Node.js implementation of the FeedHenry Data Synchronisation Server. To be used in conjunction with the FeedHenry Data Synchronisation Client.

http://feedhenry.org

Apache License 2.0

5 stars 17 forks source link

Fix to cope with race condition with multiple refs for one sync record #48

Closed deewhyweb closed 4 years ago

deewhyweb commented 5 years ago

This PR adds a fix to a scenario where there are multiple refs against a single dataset local record. In certain circumstances the record can have data null but with up to date hash. In this case the record is never updated until the hash is removed.

wtrocki commented 5 years ago

What you mean by multiple refs? I will try to help to review this

deewhyweb commented 5 years ago

When a sync record in a collection fhsync_<>_records has multiple entries in the refs field.
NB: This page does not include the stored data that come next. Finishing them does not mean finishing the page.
First-principles data

few-layer MoSe2 (N = 3) in the AbA CaC AbA configuration, stacking read from the bottom up, capitals denote anions, electrostatically doped in a symmetric double-gate geometry, carrier temperature 300 K, ions clamped; r2SCAN+rVV10 (remark: not checked against measurements; rough if the carriers fill a light pocket); Fermi-level offset EF − Ev at a p-type sheet carrier concentration of 3×10¹³ cm⁻² -66 meV; Fermi-level offset EF − Ev at a p-type sheet carrier concentration of 1×10¹³ cm⁻² -9 meV; Fermi-level offset EF − Ev at a p-type sheet carrier concentration of 0.3×10¹³ cm⁻² 31 meV; EF relative to the CBM (ns = 0.3×10¹³ cm⁻²) -72 meV; EF relative to the CBM (ns = 1×10¹³ cm⁻²) -39 meV; EF relative to the CBM (ns = 3×10¹³ cm⁻²) -7 meV
vertical heterojunction of single-layer WS2 over single-layer MoS2 in parallel AbA CaC stacking, site letters run upward, anions uppercase, layers constrained to equal in-plane lattice constants, doped between two symmetric gate electrodes, Fermi statistics at 300 K, nuclei fixed; rev-vdW-DF2 (remark: not checked against measurements; rough if the carriers fill a light pocket); Fermi-level offset EF − Ev at a p-type sheet carrier concentration of 3×10¹³ cm⁻² -69 meV; Fermi-level offset EF − Ev at a p-type sheet carrier concentration of 1×10¹³ cm⁻² -9 meV; Fermi-level offset EF − Ev at a p-type sheet carrier concentration of 0.3×10¹³ cm⁻² 31 meV; EF relative to the CBM (ns = 0.3×10¹³ cm⁻²) -38 meV; EF relative to the CBM (ns = 1×10¹³ cm⁻²) -9 meV; EF relative to the CBM (ns = 3×10¹³ cm⁻²) 8 meV
pair of identically oriented GaS monolayers stacked as AbbA BccB, stacking read from the bottom up, capitals denote anions, electrostatically doped in a symmetric double-gate geometry, carrier temperature 300 K, ions clamped; r2SCAN+rVV10 (remark: not checked against measurements; rough if the carriers fill a light pocket); Fermi-level offset EF − Ev at a p-type sheet carrier concentration of 3×10¹³ cm⁻² 29 meV; Fermi-level offset EF − Ev at a p-type sheet carrier concentration of 1×10¹³ cm⁻² 62 meV; Fermi-level offset EF − Ev at a p-type sheet carrier concentration of 0.3×10¹³ cm⁻² 95 meV; EF relative to the CBM (ns = 0.3×10¹³ cm⁻²) -60 meV; EF relative to the CBM (ns = 1×10¹³ cm⁻²) -24 meV; EF relative to the CBM (ns = 3×10¹³ cm⁻²) 17 meV
a 3-layer stack of MoS2 in AbA BcB CaC stacking, sites lettered from the bottom, anions in capitals, doped by two symmetric gates, carriers at 300 K, atoms held fixed; rev-vdW-DF2 with spin-orbit coupling (remark: not checked against measurements; rough if the carriers fill a light pocket); Fermi-level offset EF − Ev at a p-type sheet carrier concentration of 3×10¹³ cm⁻² -83 meV; Fermi-level offset EF − Ev at a p-type sheet carrier concentration of 1×10¹³ cm⁻² -16 meV; Fermi-level offset EF − Ev at a p-type sheet carrier concentration of 0.3×10¹³ cm⁻² 26 meV; EF relative to the CBM (ns = 0.3×10¹³ cm⁻²) -59 meV; EF relative to the CBM (ns = 1×10¹³ cm⁻²) -26 meV; EF relative to the CBM (ns = 3×10¹³ cm⁻²) 10 meV
WS2 (4 ML, layer sequence AbA BcB AbA BcB), stacking read from the bottom up, capitals denote anions, electrostatically doped in a symmetric double-gate geometry, carrier temperature 300 K, ions clamped; r2SCAN+rVV10 (remark: not checked against measurements; rough if the carriers fill a light pocket); Fermi-level offset EF − Ev at a p-type sheet carrier concentration of 3×10¹³ cm⁻² -96 meV; Fermi-level offset EF − Ev at a p-type sheet carrier concentration of 1×10¹³ cm⁻² -25 meV; Fermi-level offset EF − Ev at a p-type sheet carrier concentration of 0.3×10¹³ cm⁻² 19 meV; EF relative to the CBM (ns = 0.3×10¹³ cm⁻²) -83 meV; EF relative to the CBM (ns = 1×10¹³ cm⁻²) -38 meV; EF relative to the CBM (ns = 3×10¹³ cm⁻²) 15 meV
few-layer WSe2 (N = 3) in the AbA CaC AbA configuration, stacking read from the bottom up, capitals denote anions, electrostatically doped in a symmetric double-gate geometry, carrier temperature 300 K, ions clamped; r2SCAN+rVV10 (remark: not checked against measurements; rough if the carriers fill a light pocket); Fermi-level offset EF − Ev at a p-type sheet carrier concentration of 3×10¹³ cm⁻² -68 meV; Fermi-level offset EF − Ev at a p-type sheet carrier concentration of 1×10¹³ cm⁻² -12 meV; Fermi-level offset EF − Ev at a p-type sheet carrier concentration of 0.3×10¹³ cm⁻² 29 meV; EF relative to the CBM (ns = 0.3×10¹³ cm⁻²) -67 meV; EF relative to the CBM (ns = 1×10¹³ cm⁻²) -34 meV; EF relative to the CBM (ns = 3×10¹³ cm⁻²) 1 meV
bilayer PtS2 (antiparallel, AbC AcB stacking), stacking read from the bottom up, capitals denote anions, electrostatically doped in a symmetric double-gate geometry, carrier temperature 300 K, ions clamped; rev-vdW-DF2 with spin-orbit coupling (remark: not checked against measurements; rough if the carriers fill a light pocket); Fermi-level offset EF − Ev at a p-type sheet carrier concentration of 3×10¹³ cm⁻² 4 meV; Fermi-level offset EF − Ev at a p-type sheet carrier concentration of 1×10¹³ cm⁻² 39 meV; Fermi-level offset EF − Ev at a p-type sheet carrier concentration of 0.3×10¹³ cm⁻² 72 meV; EF relative to the CBM (ns = 0.3×10¹³ cm⁻²) -58 meV; EF relative to the CBM (ns = 1×10¹³ cm⁻²) -25 meV; EF relative to the CBM (ns = 3×10¹³ cm⁻²) 12 meV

This means there are multiple fhsync_dataClient records relating to this single dataset record. This will happen if two list handler calls to the same dataset with different query_params return the same record.

In this case, if the record is then no longer returned from one of the list calls, the record data field is set to null, and one of the refs is removed. But because the hash is not removed, when the second list handler fires, the record is not updated because the hash in fhsync_<>_records is the same as the hash of the record retrieved via the list handler.

wtrocki commented 5 years ago

ping @davidffrench

wei-lee commented 5 years ago

@deewhyweb the code change looks trivial enough, is it possible to update the integration tests to add a test case for the scenario you have described?

deewhyweb commented 5 years ago

I'll take a look at the integration tests and add one for this scenario. I wonder though if there is not a better solution to this issue. When a list handler for a particular datasetClient returns a result set without a particular record (meaning the record is either deleted on the backend or no longer part of the query) would it not make more sense to leave the data field untouched and simply remove the reference to the datasetClient from the refs array? One of the issues we're seeing is when there are multiple refs for a record if the record is removed from one list result but not from the second, the first list result will null the data which can lead to null data being returned to the client when syncing the second datasetClient.

wtrocki commented 4 years ago

@deewhyweb I will close that PR and open new one in order to make changes on your branch.

wtrocki commented 4 years ago

@deewhyweb Amazing contribution. I have played with the change and build very raw example to replicate this issue.

When a list handler for a particular datasetClient returns a result set without a particular record (meaning the record is either deleted on the backend or no longer part of the query) would it not make more sense to leave the data field untouched and simply remove the reference to the datasetClient from the refs array

Yes this will be actually much better fix, however it is more prone to some corner cases that I cannot predict now.

the way it could work is

 } else if (op === 'delete') {
      //remove the ref
      update['$pull'] = {'refs': datasetClientId};
      // If there are still other refs
      if(datasetClientId && datasetClientId.length !==0){
             // Remove set data to null as there are other refs already linked
             delete update['$set'].data;
      }
    }

This way clients will not be affected so we going to get more efficient handling for this case.